According to a federal filing, Great Lakes Aviation has defaulted on a $27.5 million loan that it just took out back in December.  This leaves the Cheyenne-based airline facing potential seizure of “substantially all” its assets by Canadian lender Callidus Capital Corp.  The loan was acquired in order to pay off loans from Crystal Financial LLC and GB Merchant Partners without having to resort to more extreme measures.

Regardless of what action Callidus Capital will decide take, the interest rate on Great Lakes’ loan increased from 14 to 17 percent as a result of the default.  The aviation company is already in financial hot water; their stock has fallen by more than 60 percent since July 1 and was trading at 32 cents per share this afternoon.  The company reported a net loss of $7.4 million in 2014, hit hard by federal safety regulations.

The company said that it doesn’t think it will be able to meet its loan requirements for the rest of 2015.  All of this has raised serious concerns about the longevity of Great Lakes Aviation.

Great Lakes Aviation ceased flights from Sheridan County Airport back on March 31, and Airport Manager John Stopka said that the flights had only been continued to that point as a courtesy.  Regulations had required Great Lakes to remove seats from its aircraft, causing the company to lose money on Sheridan flights at an alarming rate.

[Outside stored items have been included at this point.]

First-principles data

reaction RuO(Cp)* → RuO* + (Cp)* on Ru(10-11) by r2SCAN+rVV10//rev-vdW-DF2 (remark: the same calculation in rev-vdW-DF2 missed its lab check; DFT didn't follow the whole path) -> activation energy from the adsorbed reactant 0.79 eV
Si(111), with one H on each top Si atom, etch step (*Si)GeH2F → *SiH + GeHF(g) (GeHF leaving), 1.15 nm² cell by rev-vdW-DF2//r2SCAN+rVV10 (remark: r2SCAN+rVV10 missed its lab check on barriers; a higher saddle may lie on the way; other bonds change too; the products lie above the transition state; the saddle covers only a later part of the step) -> activation energy Ea 0.93 eV, max_(i<j) (Ej − Ei) along the reaction path, including desorption 1.33 eV
Cu (111), bare, reaction Hf(NMe2)4 → C8H23HfN4* + H* (by C-H scission; Hf(NMe2)4 = tetrakis(dimethylamido)hafnium) at a full inhibitor layer of 1-octanethiol (bound by OctSH → C8H17S* + ½ H2; 6.1 per nm²), less one molecule per cell,, in-plane cell area 1.48 nm², pressure of the gas 10 Pa by transition-state theory on r2SCAN+rVV10 (remark: not checked against measurements; from a constrained structure, not a true saddle; with estimated vibrations) -> Arrhenius activation energy referenced to the adsorbed state at 250 °C 4.45 eV, log10(ν / s⁻¹) of the reaction out of the adsorbed state at 250 °C 9.9, log10 of the surface reaction rate constant relative to the adsorbed state, k in s⁻¹, T = 250 °C -32.9, log10 of the reactive sticking probability at 250 °C -47.3
α-cristobalite SiO2(101) with 4.9 NH2 per nm², band of the symmetric N-H stretch of weakly hydrogen-bonded NH2 bonded to Si (the higher in wavenumber of 2 such; 4 modes per cell), 1.6 nm² cell by rev-vdW-DF2 (remark: not checked against measurements; one of several forms of this termination) -> absolute IR intensity A per cell (E-field perpendicular to the surface) 0.3 km/mol
dipolar dissociation (DD) channel e⁻ + SnCl2(NH2)2 → Cl⁻ + [SnCl(NH2)2]⁺ + e⁻ (gas phase) by ωB97M-V//ωB97X-D3(BJ) (remark: not checked against measurements) -> 0 K thermochemical threshold energy 7.48 eV
zirconium diboride (ZrB2) (No. 191), Ni diffusing by the vacancy mechanism, occupying the Zr lattice site, associated with a missing Zr atom by RPBE on r2SCAN geometries (remark: the same calculation in r2SCAN missed its lab check; may not be converged with the cell's size; an upper bound; a lower path may be missing) -> activation energy of diffusion at a fixed vacancy concentration 4.08 eV
a-InGaZnO4 model prepared by cooling at 3 K/ps, O atom (bonded to 1 Ga and 2 Zn at 1.81 to 1.89 Å), defect-free, melt-quenched sample 4 by r2SCAN with semicore states (remark: such values missed their lab check; a learned potential made the glass) -> C_Q(¹⁷O) 4.55 MHz
wurtzite gallium nitride, Si replacing N, spin-polarized, total moment 0 μB at charge state +3 and 1 μB at charge state +2 by HSE06 + one-dimensional multiphonon theory (remark: it has rearranged away from the named sites; one charge is never the lowest (negative U); the same atoms are lower as another defect; from an extrapolated curve; other routes probably dominate; such values missed their lab check badly, and real capture can be far faster) -> electron capture cross section by direct multiphonon emission at 300 K for the defect in charge state +3 4.6e-21 cm², electron capture cross section by direct multiphonon emission at 150 K for the defect in charge state +3 9.8e-22 cm², electron capture cross section by direct multiphonon emission at 450 K for the defect in charge state +3 2.2e-20 cm², Cn (300 K, direct multiphonon capture, defect charge q = +3 before capture) 1.2e-13 cm³/s, Eσ for electron capture near 300 K, initial charge state q = +3 0.09 eV
isolated system of one neutral fluorine atom and one neutral zirconium atom, lowest electronic state found, unrestricted calculation by scalar-relativistic r2SCAN -> ⟨S²⟩(R = 1 Å) 3.75, ⟨S²⟩(R = 1.1 Å) 3.75, ⟨S²⟩(R = 1.2 Å) 3.75, ⟨S²⟩(R = 1.3 Å) 0.77, ⟨S²⟩(R = 1.4 Å) 0.77, ⟨S²⟩(R = 1.5 Å) 3.75
bridged organosilica glass (SiCOH) with 25% CH2 and 75% O bridges (simulated as Si32C16O48H32), one CO molecule, at the bottleneck of one cell, ring of 7 Si, 1 C and 6 O atoms, centered 2.02 Å from the nearest atom of the unperturbed glass, shortest contact O–H 2.13 Å by r2SCAN+rVV10 (remark: the glass is a bond-switching model) -> length of the activated jump 5.2 Å, maximum net displacement of a glass atom in the jump over the barrier 1.4 Å, diffusion barrier of that individual hop from its less stable site, with coarser settings 0.89 eV, single-hop migration barrier from the deeper site (coarser settings) 1.29 eV
amorphous HfO2 with 6.7 OH per nm², inhibitor layer of phenylphosphonic acid (bound by PhPO3H2 + OH* → PC6H5O3* + H* + H2O), 1.19 nm² cell by HSE06-D3(BJ)//r2SCAN+rVV10 (remark: r2SCAN+rVV10 missed its lab check on layers' densities and losses; one patch of a glass that a learned potential made; the first product reacted further) -> saturation density of molecules, until sites are exhausted or further molecules bind over 1.0 eV more weakly than the first 2.5 molecules per nm²
bare (111)-oriented rhodium surface, Si atom (in ISi; bonded to I, and to 3 Rh of the surface) of reacted SiI4 (split into ISi (on Rh) and 3 × I (on Rh)), θ = 1.01 nm⁻² by r2SCAN ΔSCF on r2SCAN+rVV10 geometries (remark: its lab check passed, but had no case like this; other products may be lower) -> binding energy of the Si 2p3/2 photoemission line (zero at the Fermi level, calibrated using one measured line) 99.37 eV
fluorite calcium fluoride, Sn replacing Ca by DD-RSH-CAM (remark: a further charge may be stable) -> q_max (stable charge states) 2 e, lower limit of the stable charge states -4 e
isolated system of one neutral strontium atom and one neutral tin atom, state: lowest found, ratio: interaction energy / unscreened nuclear repulsion energy by scalar-relativistic r2SCAN (remark: not checked against measurements) -> screening function at r = 1.3 Å 0.00345, screening function at r = 1.4 Å 0.00257, screening function at r = 1.5 Å 0.00191, screening function at r = 1.6 Å 0.00141, screening function at r = 1.8 Å 0.000759, screening function at r = 2 Å 0.000399
aqueous cleavage of the Si-Cl bond of Si(OSiH3)2(OH)-Cl (a cluster model of SiO2 with leftover Cl) by water, pure water, 3 explicit water molecules added, via the associative pathway by ωB97M-V/SMD//B3LYP-D4 (remark: this method missed its lab check) -> gas-phase electronic component of the free-energy barrier at 25 °C -2.1 kJ/mol, implicit solvation term in ΔG‡ (25 °C) -12.7 kJ/mol, ZPE correction to the activation free energy at 25 °C 9.4 kJ/mol, thermal enthalpy correction to ΔG‡ (excluding ZPE) at 25 °C -1.2 kJ/mol, activation entropy term −TΔS‡ at 25 °C 48.5 kJ/mol
bare (0001) β-Si3N4, Si atom (in SiH3; bonded to 3 H, and to N of the surface) of reacted SiH4 (split into SiH3 (on N and Si) and H (on Si)), θ = 0.67 nm⁻² by PBEsol ΔSCF on r2SCAN+rVV10 geometries (remark: not checked against measurements; the surface is metastable, as it has a lower form; other products may be lower) -> ΔBE(Si 2p3/2) vs. gas-phase SiH4 (reference Si bonded to 4 H) 0.26 eV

A pilot shortage has also had severe ramifications for the company.  New Federal Aviation Administration regulations require all pilots seeking an Air Transport Pilot (ATP) certificate after July 31, 2014, to complete a special certification program in addition to having 1,500 hours of flight time.  This has made it difficult for smaller carriers to employ pilots, and the effects are being felt across the country.